An example of a personal network would be a Bluetooth headset and it’s base unit or mobile phone. Another example would be a wireless network between your PC, keyboard, mouse, and printer.
Bluetooth works at the same frequency as many cordless telephones and microwaves – the 2.4GHz range – but since the power output is very small there are no real health concerns with Bluetooth technology.
RFID or Radio Frequency Identification – RFID is an automatic identification method used to assign an ID to an item. The most common is an RFID tag placed on an object. The tag is really a silicon chip that houses an internal antenna. When an external electrical current hits the RFID tag response is generated which tells the ID of the object.
There are two types of tags. 1) Passive – a tag which does not have internal power, but rather uses the electric pulse sent to it to wake-up and sends a response. 2) Active – a tag that uses internal power to provide an ID response.
Two examples you can identify with would be a passive RFID tag used in a shopping mall or clothing store. These are tags attached to clothing (or item) which sound a store alarm when not removed.
An example of the active RFID tag would be the toll-road transponders. Here you have a battery-powered RFID unit that communicates with the toll-road service to auto charge your account for use of the road.
NFC or Near Field Communication – NFC is a wireless technology aimed at being used in mobile phones. The premise of this technology is based on magnetic field induction. In other words, a magnetic field is used to activate a device when nearby. The furthest distance NFC works are 20 centimeters – so I’m talking real close!
An interesting example would be walking past a movie poster and waving your cell phone in front of it to download the trailer. A real-world example is using your mobile phone to make a payment and rather than swipe a credit card you would simply touch the phone to a terminal and the transaction would be executed. This technology is also being implemented into credit cards.
ZigBee – Is a wireless protocol used in low-powered devices that don’t transfer a lot of data, need long battery life, and communicate on a secure network. ZigBee technology is based on RF or radiofrequency applications.
A practical example of ZigBee technology is a home network system controlling items such as lights, security systems, fire alarms, heating, and air conditioning. This example demonstrates each “item” needing to communicate with a central station and have low data transfer needs (light on, light off) along with long battery life.
In the picture, you can see the red lines as routing links where the wireless signal “touches” each device along with a grey link which leads to an endpoint, or control point.

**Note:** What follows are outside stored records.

B2 YCd by r2SCAN -> cell volume per atom 26.1 Å³/atom [expt.: volume 25.72 Å³/atom (diffraction)]
Ag₂CdGeTe₄ (space group I-4) by r2SCAN -> density 5.85 g/cm³, decomposition energy ΔE_d (compound minus competing phases) -5 meV/atom, cohesive energy (E_coh) 2.69 eV per atom
Sc₄Ga₂O (space group I4/mmm), temperature: 300, grain: 20 by Boltzmann equation in PBEsol (remark: without scattering by electrons; metallic, and in good metals electrons carry most of the heat; the lattice part leaves out scattering by electrons, so may be too high) -> average lattice thermal conductivity at room temperature from the Boltzmann transport equation (PBEsol) 6.85 W/mK, lattice thermal conductivity along the least conductive direction at room temperature (BTE, PBEsol) 2.79 W/mK, κ_L,max/κ_L,min at room temperature from the PBEsol phonon BTE 3.18, orientation-averaged lattice thermal conductivity κ_lat including grain-boundary scattering (d = 20 nm, T = 300 K, PBEsol-BTE) 3.40 W/mK
HgCl₂ (space group Pnma), (001)-oriented surface by r²SCAN+rVV10 -> γ_surf 0.23 J m-2
ilmenite-type ZnSnO3 (space group R-3) by r2SCAN -> lattice thermal conductivity along the a axis at room temperature from the Boltzmann transport equation with r2SCAN 7.61 W/mK, b-axis κ_l at room temperature obtained by solving the BTE with the r²SCAN functional 7.61 W/mK, r2SCAN BTE lattice thermal conductivity along c at room temperature 5.94 W/mK, phonon mean free path at 50% cumulative lattice thermal conductivity at room temperature (BTE, r2SCAN) 47.2 nm, mean κ_lat at room temperature with no phonon–isotope scattering (r2SCAN phonon BTE) 7.14 W/mK, four-phonon contribution to the total scattering rate of heat-carrying phonons at room temperature (r2SCAN) 12 %
boron subarsenide (B₆As) by Boltzmann equation in r²SCAN -> fraction of the phonon thermal conductivity carried by interband tunneling at room temperature (r2SCAN BTE) 0.14 %, κ_L,max/κ_L,min at room temperature (r2SCAN, BTE) 1.21, r2SCAN BTE phonon thermal conductivity κ_ph in the direction of poorest heat conduction at room temperature 121.77 W/mK, mean phonon Γ/ω at room temperature (r2SCAN BTE) 0.18 %, avg. lattice thermal conductivity (LTC) at room temperature with the r2SCAN meta-GGA 139.2 W/mK [expt.: thermal conductivity 1.2 W/(cm K) (single crystal, 298 K)]
CsCl-type TiCo, (110)-oriented surface by r2SCAN -> γ_surf 2.30 J m-2
Cs₃Au₃P₂ (space group R-3m) by PBEsol, with HSE06's band energies -> hole mobility weighted by the density-of-states effective mass to the power 3/2 25 cm²/Vs, μ_p in the basal plane of a uniaxial (tetragonal, trigonal or hexagonal) crystal 8 cm²/Vs
Cu₂GaAlSe₂S₂ (space group C2) by B3LYP (remark: without LO-TO splitting) -> ω_max(Γ) 401 cm-1
YPt₂Au₃ (space group P-62m) by r2SCAN -> density 15.71 g/cm³, decomposition energy ΔE_d (compound minus competing phases) 111 meV/atom, cohesive energy (E_coh) 4.83 eV per atom, Fermi-level density of states 0.31 per eV per atom
Cu₂BeSnTe₄ (space group I-42m), (001)-oriented surface by r2SCAN -> γ_surf 0.38 J m-2
ScTaRu2 (space group Fm-3m), (111) surface by r2SCAN -> γ_surf 2.79 J m-2
SnAsN₃ (space group P2₁), (10-2)-oriented surface by r2SCAN (remark: may be polar) -> γ_surf 0.69 J m-2
Ag₂AlBS₄ (space group I-4) by AMSET (on r²SCAN's bands) -> μ_n (photodiode) 203.1 cm²/Vs, hole mobility in the photodiode 20.6 cm²/Vs
Re₂C (space group P6₃/mmc), (0001)-oriented surface by r2SCAN -> E_vac − E_F 5.94 eV
double perovskite Sr₂AlTaO₆ (space group Fm-3m) by r²SCAN0 -> net magnetization 0.00 μB/atom
In₃AsSe₂ (space group I4/mmm) by r²SCAN+rVV10 -> bulk modulus K 67 GPa
Al₂GeTe (space group I-42d) by DD-r²SCANH with spin-orbit coupling -> calculated band gap E_g 1.61 eV
kilchoanite (Ca₃Si₂O₇) by r2SCAN -> net magnetization 0.00 μB/atom
stannite-type Cu₂CdSiTe₄ by HSE06 with independent particles, at long wavelengths -> HSE06 independent-particle birefringence in the long-wavelength limit 0.081, n(0) (HSE06, IPA) 2.94
TaV₂C (space group P6₃/mmc) by r2SCAN -> cell volume per atom 12.7 Å³/atom
Sc₂Fe₃Al (space group P6₃/mmc), (10-12)-oriented surface by r2SCAN -> γ_surf 1.85 J m-2
NaBe₄P₃ (space group R-3m), temperature: 300 by r2SCAN -> r2SCAN BTE lattice thermal conductivity along c at room temperature 3.00 W/mK
Y₃Co₂B₂N₃ (space group I4/mmm) by r²SCAN, for the best-conducting or the mean polarisation (remark: above a zero of ε1 at 0.48 eV that is too damped to count) -> first plasmon energy E_p (best-conducting or mean polarisation) 13.04 eV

If you notice, I have not included WiFi and the reason is simple. WiFi is not a technology embedded into a product. Also, WiFi needs configuration and is not plug-n-play as the technologies mentioned above. The strength in WiFi is the ability to handle multiple devices over a longer distance while maintaining high transfer rates.
Keep in mind, this article is a high-level overview of built-in wireless technologies and there is an infinite amount of information available for each technology.